Future Naarm: First Light is a digital design project with significant cultural, educational, and architectural impact- shaping new directions in spatial practice and public engagement. It reimagines architecture not as a product, but as a medium for cultural storytelling, climate awareness, and speculative futures.

Socially, the work fosters ethical engagement with Country and future-making. By embedding Indigenous values such as temporality, care, and relationality into the design logic, the world offers a space for users to reflect on their place in larger ecological and cultural systems. The lack of extractive gameplay or colonising mechanics repositions the user as a guest or observer, not a dominator of space.

Environmentally, First Light addresses sustainability in both theme and material practice. It imagines future climate conditions - flooded terrain, new ecologies, ruin and regrowth while being entirely digital and reusable. The application generates no physical waste, can be exhibited repeatedly, and requires minimal infrastructure to install or share.

Educationally, the project is already being used as a pedagogical tool in design studios and exhibitions. It allows students, visitors, and collaborators to engage with complex environmental and cultural narratives through spatial experience, expanding the possibilities of architecture and design learning beyond static or didactic modes. Culturally and professionally, the work builds on Victoria’s leadership in design innovation.

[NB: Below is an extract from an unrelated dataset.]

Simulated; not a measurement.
{"formula": "Cs4K3LiBr8", "space_group": "R-3m", "property": "band gap", "method": {"name": "HSE06, without phonons or spin–orbit coupling, but for the values that name the coupling", "program": "dft"}, "notes": ["Whether the gap is direct is left open, since the calculated cell is nearly 4 copies of a smaller one, whose bands it folds together.", "The change that spin–orbit coupling makes to the gap is from HSE06 made self-consistent with it."], "values": {"band_gap_eV": 5.34, "gap_type": null, "least_direct_gap_eV": null, "band_gap_with_spin_orbit_eV": 5.18}, "structure": {"cell": {"a": 9.437, "c": 23.997}, "sites": [["Cs", "3a", 0, 0, 0], ["Cs", "9e", 0.5, 0, 0], ["K", "9d", 0.5, 0, 0.5], ["Li", "3b", 0, 0, 0.5], ["Br", "6c", 0, 0, 0.2401], ["Br", "18h", 0.1568, 0.8432, 0.5696]], "relaxed_in": "r²SCAN+rVV10", "starting_structure": "a calculated one from the Alexandria database"}, "ground_state": {"method": "r²SCAN+rVV10", "program": "dft", "energy_above_hull_meV_per_atom": 68, "band_gap_eV": 4.69, "magnetic_order": "none"}, "notes_on_the_results": {"notes": ["The remaining notes are on the crystal's structure and ground state.", "The crystal's relaxation began in space group C2/m with 16 atoms in the primitive cell, and ended within 0.03 Å of the higher symmetry of space group R-3m."], "on_the_method": {"known_error": "In our tests on ten ionic halides to which it gave 4 to 6 eV, HSE06 was 1.1 to 2.6 eV narrower than the measured band gap."}}, "run_times": {"this_property": ["HSE06 single point (16 atoms, 2×2×2 k-mesh): 11 s on 16 vCPUs (Intel Xeon).", "r²SCAN+SOC single point with band energies (16 atoms, 16 k-points, with a search for the band edges over many further k-points): 26 s on 16 vCPUs (Intel Xeon).", "HSE06 single point with band energies (16 atoms, 6 k-points, bands at 4 k-points): 32 s on 16 vCPUs (Intel Xeon).", "HSE06+SOC single point (16 atoms, 6 k-points): 44 s on 16 vCPUs (Intel Xeon).", "r²SCAN single point (16 atoms, 16 k-points): 13 s on 4 vCPUs (Intel Xeon).", "r²SCAN single point (16 atoms, 4×4×4 k-mesh): 9 s on 16 vCPUs (Intel Xeon).", "r²SCAN single point with band energies (16 atoms, 16 k-points, bands at 51 k-points): 16 s on 16 vCPUs (Intel Xeon).", "r²SCAN single point with band energies (16 atoms, 16 k-points, bands at 5 k-points): 20 s on 4 vCPUs (Intel Xeon).", "Together these used 39 vCPU-minutes."]}}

Developed by a local interdisciplinary team, it demonstrates the value of investing in experimental, research-driven projects that contribute to public discourse and cultural futures. The impact of First Light is not just in what it shows, but in how it is used - as a platform for rethinking the role of design in the age of climate change, decolonisation, and immersive technology. It models how architecture can become a catalyst for care, imagination, and transformation.